Have you ever seen a roulette wheel quite like this one? It's a strange looking beast, but now The University of South Florida's Institute for Digital Exploration is investigating this old roulette wheel which was made from an aluminium lamp during the golden age of illegal gambling in Tampa, Florida and they are asking for help from the public.

It was fashioned out of a lamp in the early-20th century and sat collecting dust for decades like a treasure out of an Indiana Jones movie inside a store-room of artifacts at the University of South Florida library.

The USF is now spreading their net to try and collect information from the public about how it came to be.
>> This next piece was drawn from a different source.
"values": "as above"}, {"step": "Co* → Co(s)", "values": "as above"}, {"step": "CoSi2(s) → CoSi(s) + Si*", "times": "2", "reaction_energy_eV": {"rev-vdW-DF2": 0.13, "r²SCAN+rVV10": 0.12, "optB88-vdW": 0.24, "RPBE": -0.01}}, {"step": "1/2 Co(s) + Si* → 1/2 CoSi2(s)", "times": "2", "values": "as above"}]}, "by_thermodynamics": {"about": "Each reactant's most favourable overall reaction by itself or with the film, whatever its rate, among the calculated solids and this network's gases, by rev-vdW-DF2's free energy at 300 °C.", "Co(acac)3": {"reaction": "19 CoSi2(s) + Co(acac)3(g) → 20 CoSi(s) + 3 SiO2(s) + 15 SiC(s) + 21/2 H2(g)", "electronic energy, and free energy at 200, 300 and 400 °C with each gas at 1 bar, in eV": {"rev-vdW-DF2": [-18.34, -24.27, -25.04, -25.79], "r²SCAN+rVV10": [-18.77, -24.7, -25.47, -26.23], "optB88-vdW": [-19.28, -25.2, -25.98, -26.73], "RPBE": [-12.82, -18.75, -19.52, -20.28]}, "agreement": "The functionals agree on the sign at 300 °C, where they differ by up to 6.46 eV, or 27% of its mean size."}, "Si2H6": {"reaction": "Si2H6(g) → 2 Si(s) + 3 H2(g)", "electronic energy, and free energy at 200, 300 and 400 °C with each gas at 1 bar, in eV": {"rev-vdW-DF2": [-0.58, -1.56, -1.74, -1.92], "r²SCAN+rVV10": [-0.48, -1.46, -1.64, -1.82], "optB88-vdW": [-0.52, -1.49, -1.67, -1.86], "RPBE": [-0.12, -1.1, -1.28, -1.46]}, "agreement": "The functionals agree on the sign at 300 °C, where they differ by up to 0.46 eV, or 29% of its mean size."}}, "decomposition_in_the_gas": {"method": "Single points in Gaussian bases in our DFT code, on PBE0-D3(BJ) structures, for the single steps that a search with the learned potential OrbMol-v2 found likeliest. Saddles have transition-state theory's rates, and bonds that break without one a ceiling, from rejoining at every collision. The rates are for 10 Pa of the vapour in 100 Pa of N2, and are forward ones alone, so less is lost where the products rejoin. Surfaces, chains and routes of several steps aren't counted, and can be far faster. Against 5 measured rates of silanes' and aluminium alkyls' eliminations at high pressure, the rates were off by a mean factor of 18.1 in ωB97M-V, 19.8 in PBE0-D3(BJ) and 86.0 in r²SCAN-D4. As free-energy barriers, in ωB97M-V, 8 differences between them of over 0.2 eV (0.68 on average) were 29% off, and 100% had the right sign. So ωB97M-V missed our pass mark (tenfold, with differences under 50% off and 85% right in sign). No transition metal's rate was checked, nor the slowing at low pressure. These rates aren't in the simulation.", "Co(acac)3": {"fastest_at_400_°C": "Co(acac)3 → Co(acac)2 + acac", "doubts": ["Some of these results are doubtful; see the notes after them."], "log10 of a ceiling on the calculated channels' forward rate per second at 200, 300 and 400 °C": {"ωB97M-V": [3.7, 6.5, 6.8], "PBE0-D3(BJ)": [6.1, 6.8, 6.8], "r²SCAN-D4": [-4.1, 0.7, 4.1], "ωB97M(2)": [-4.9, 0.1, 3.5]}, "notes_on_the_results": {"doubts": ["The fastest channel, Co(acac)3 → Co(acac)2 + acac, needs a change of spin, so its real rate may be lower by many powers of ten."]}}, "Si2H6": {"fastest_at_400_°C": "Si2H6 → SiH4 + SiH2", "doubts": ["Some of these results are doubtful; see the notes after them."], "log10 of the calculated channels' forward rate per second at 200, 300 and 400 °C": {"ωB97M-V": [-7.6, -3.8, -1.2], "PBE0-D3(BJ)": [-9.8, -5.4, -2.5], "r²SCAN-D4": [-9.9, -5.5, -2.6], "ωB97M(2)": [-8.0, -4.1, -1.5], "CCSD(T)": [-8.0, -4.1, -1.5]}, "notes_on_the_results": {"doubts": ["This molecule is one of the check's. At 327 °C and high pressure, ωB97M-V's rate for single molecules is 25 times too fast."]}}}}, "simulated_growth": {"about": "Simulated every 25 °C. Growth is the metal's atoms a nm² in the last cycle, and counts from 0.15. It's unlimited, as in chemical vapour deposition, if it's over 30 or if a dose of the precursor by itself still deposits over a quarter as much after 200 to 1,600 s of it, on the shared steps, which lack any traps that this cycle's add. That deposit may then still be changing, by tenfold or more. What one reactant deposits otherwise is named at about that share, and etching is a net loss of the metal. Such rates assume an endless supply of gas. Self-limited growth needn't be saturated, since the cycle may clear the residues that stop a reactant by itself: in one such cycle, a tenfold dose of Al(CH3)3 gave 2 to 7 times as much Al at 300 to 500 °C. A window is where growth is self-limited, the metal's share of the deposit is within 9 at.% of the film's, the precursor doesn't go on depositing with its residues, and no foreign solid is named. One is named only if it's favoured at the end of every dose (in unlimited growth, of the precursor's), among the elements and the incomplete set of compounds, nearly all binary, that were calculated. The face also has to hold over one atom a nm² of each of its foreign elements, even if only in whole ligands, so a solid may be favoured within a window too. Of several, the one that gains most for each of its atoms is named, though another may be more stable. That test can rest on a trace of adatoms, whose chemical potential is numerically unsure by 0.3 eV or more, and which may be far too few for that solid to grow. All four functionals put every checked deposition from a halide, a carbonyl or RuO4 too far uphill, by about half of its enthalpy's mean size, so a lack of growth, or etching, may be false even where they agree.", "doubt": "Any metal from the precursor by itself grows at this compound face's rates, though it would soon cover the face, so such growth may be false. The precursor's carbon has no sink in the model's main runs, so any that stays shuts the face, and limits the growth by assumption. A lack of deposition by the precursor alone, or a window's upper end, is therefore no sign that it's stable. In the other limit, if its carbon can also become graphite with no barrier, which may be too easy, the precursor alone still stops up to 650 °C in rev-vdW-DF2. Other residues, or fragments that don't reach bare C, can still shut the face, so that is no sign of stability either.", "rev-vdW-DF2": {"outcomes": {"50 to 150 °C": "no growth of CoSi2, with solid SiO2 favoured", "175 to 325 °C": "no growth of CoSi2, with solid C favoured", "350 to 450 °C": "no growth of CoSi2, with solid SiO2 favoured", "475 to 650 °C": "no growth of CoSi2"}, "°C": [100, 150, 200, 250, 300, 350, 400], "Co in a cycle": [0, 0, 0, 0, 0, 0.0073, 0.011], "Si in a cycle": [0, 0, 0, 0, 0, 0.015, 0.022], "Co from the precursor alone, with no sink for its carbon": [0, 0, 0, 0, 0, 0.0056, 0.0087], "Co from the precursor alone, if its residues can form solids, and its carbon graphite, with no barrier": [0, 0, 0, 0, 0.0078, 0, 0], "still_changing_in_the_last_cycle": "300 to 425 °C", "C left in broken ligands by its first dose": [3.7, 3.2, 2.7, 1.7, 1.5, 1.4, 0.8], "at_400_°C_where_the_cycles_give_no_growth": {"left_on_each_nm2": {"Si*": 16, "O*": 3.6, "C2*": 0.077}}}, "r²SCAN+rVV10": {"outcomes": {"50 to 175 °C": "no growth of CoSi2, with solid SiO2 favoured", "200 to 650 °C": "no growth of CoSi2, with solid C favoured"}, "°C": [100, 150, 200, 250, 300, 350, 400], "Co in a cycle": [0, 0, 0, 0, 0, 0, 0], "Si in a cycle": [0, 0, 0, 0, 0, 0, 0], "Co from the precursor alone, with no sink for its carbon": [0, 0, 0, 0, 0, 0, 0], "Co from the precursor alone, if its residues can form solids, and its carbon graphite, with no barrier": [0, 0, 0, 0, 0.015, 0.005, 0], "still_changing_in_the_last_cycle": "50 and 425 to 450 °C", "C left in broken ligands by its first dose": [12, 11, 7.2, 5.5, 5.1, 4.4, 3.9], "at_400_°C_where_the_cycles_give_no_growth": {"left_on_each_nm2": {"Si*": 16, "C2*": 2.1, "O*": 1.8, "C2H2*": 0.13}, "most_limiting_step": "C* + O* → CO*, in the dose and purge of Si2H6. Its barrier on the bare face is 0.72 eV. Made ten times faster both ways, it raises the growth a few cycles later from 0.002 to 0.0035, the most of 32 tried that pile up no residue. Over the last 20 of 200 more cycles the mean growth is 0.0042 with that haste, and 0.0017 without."}}, "optB88-vdW": {"outcomes": {"50 to 175 °C": "no growth of CoSi2, with solid SiO2 favoured", "200 to 275 °C": "no growth of CoSi2, with solid C favoured", "300 to 500 °C": "no growth of CoSi2, with solid SiO2 favoured", "525 to 625 °C": "unlimited growth, with solid SiO2 favoured", "650 °C": "unlimited growth"}, "°C": [100, 150, 200, 250, 300, 350, 400], "Co in a cycle": [0, 0, 0, 0, 0.012, 0.0052, 0.0057], "Si in a cycle": [0, 0, 0, 0.0086, 0.024, 0.01, 0.011], "Co from the precursor alone, with no sink for its carbon": [0, 0, 0, 0, 0.013, 0.0082, 0.0057], "Co from the precursor alone, if its residues can form solids, and its carbon graphite, with no barrier": [0, 0, 0, 0.0057, 0.017, 0, 0], "still_changing_in_the_last_cycle": "250 to 450 °C", "C left in broken ligands by its first dose": [12, 12, 10, 8.7, 4.6, 2.6, 0.5], "at_400_°C_where_the_cycles_give_no_growth": {"left_on_each_nm2": {"Si*": 16, "O*": 10}, "most_limiting_step": "The face is still slowly filling with O, of which the doses remove less than they bring."}}, "RPBE": {"outcomes": {"50 to 650 °C": "no growth of CoSi2"}, "°C": [100, 150, 200, 250, 300, 350, 400], "Co in a cycle": [0, 0, 0, 0, 0, 0, 0], "Si in a cycle": [0, 0, 0, 0, 0, 0, 0], "Co from the precursor alone, with no sink for its carbon": [0, 0, 0, 0, 0, 0, 0], "Co from the precursor alone, if its residues can form solids, and its carbon graphite, with no barrier": [0.0, 0, 0, 0, 0, 0, 0], "still_changing_in_the_last_cycle": "50 to 75 °C", "C left in broken ligands by its first dose": [0, 0, 0, 0, 0, 0, 0], "at_400_°C_where_the_cycles_give_no_growth": {"left_on_each_nm2": {"Si*": 16}}}, "rev-vdW-DF2, if every adsorbate crowds every other": {"50 °C": "no growth of CoSi2, with solid SiC favoured", "75 to 650 °C": "no growth of CoSi2"}}, "one_simulated_cycle": {"about": "Cycle 100 of rev-vdW-DF2's simulation at 400 °C, on each nm². Only the largest amounts are given.", "doses": [{"dose": "Co(acac)3", "gases_given_off_less_taken_up": {"H2(g)": 0.06, "CO(g)": 0.046, "C2H2(g)": 0.029, "Co(acac)3(g)": -0.011, "C2H4(g)": 0.0091, "CH2CO(g)": 0.0076}, "left_after_its_purge": {"Si*": 16, "O*": 3.6, "C2*": 0.089}, "change_in_solids": {}}, {"dose": "Si2H6", "gases_given_off_less_taken_up": {"H2(g)": 0.024, "C2H2(g)": 0.012, "Si2H6(g)": -0.011, "CO(g)": 0.0071}, "left_after_its_purge": {"Si*": 16, "O*": 3.6, "C2*": 0.077}, "change_in_solids": {}}], "atoms_still_piling_up_in_each_cycle": {"O": 0.0065}}, "simulated_window_up_to_400_°C": {"rev-vdW-DF2": "none", "r²SCAN+rVV10": "none", "optB88-vdW": "none", "RPBE": "none", "agreement": "No functional has one.", "rev-vdW-DF2, if every adsorbate crowds every other": "none"}}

Was this used in a makeshift casino?

Davide Tanasi, an assistant professor in USF’s History Department, is sure that there is a hidden tale behind the artefact and he is starting to crowd curate with the Institute for Digital Exploration.

The Institute has scanned the aluminium wheel in 3D and put it on the web, and replicas have been made to show them to the public. Check out the 3D Model here...it's quite cool, you can spin it around your screen.

The model is an example of the kind of work the new institute, (IDEX) can do — using digital tech to find answers to the many questions the USF has about its collections.

It's a neat solution for valuable artifacts- people can take a look at them without the risk of losing them.

Jonathan Rodriguez, a 27-year-old USF senior, is the key man behind the investigation- he is interning with IDEX.

What dooes it Look Like?

Well take a look at the 3D model, but essentially it's a 19-inch-high lamp topped by a circular shade, made of aluminum. A small bicycle wheel was attached to the inside of the shade and the numbers 1 through 16 were painted in black around the shade, (not in sequence). Each number is in a yellow, white, green or red circle. There are also two black circles, one with a white star and the other with a white skull and crossbones.

There are screws drilled into the shade in between the circles. They slow and finally stop a clicker device as the wheel spins, a bit like a Wheel of Fortune. The clicker is missing, however.

You can bet on a number or a colour, just like in roulette. Hit the star and you win more, and death, you lose everything.

Illegal "gambling lamps" could have been used by criminal elements in the golden age of illegal gambling in Tampa from the 1920s through 1940s. It would have been easy to carry away during a raid. Another theory is that they were just used as a novelty game for a carnival, church or school function. That theory is not quite as exotic!

I bet you have never seen a Gambling Lamp in Las Vegas!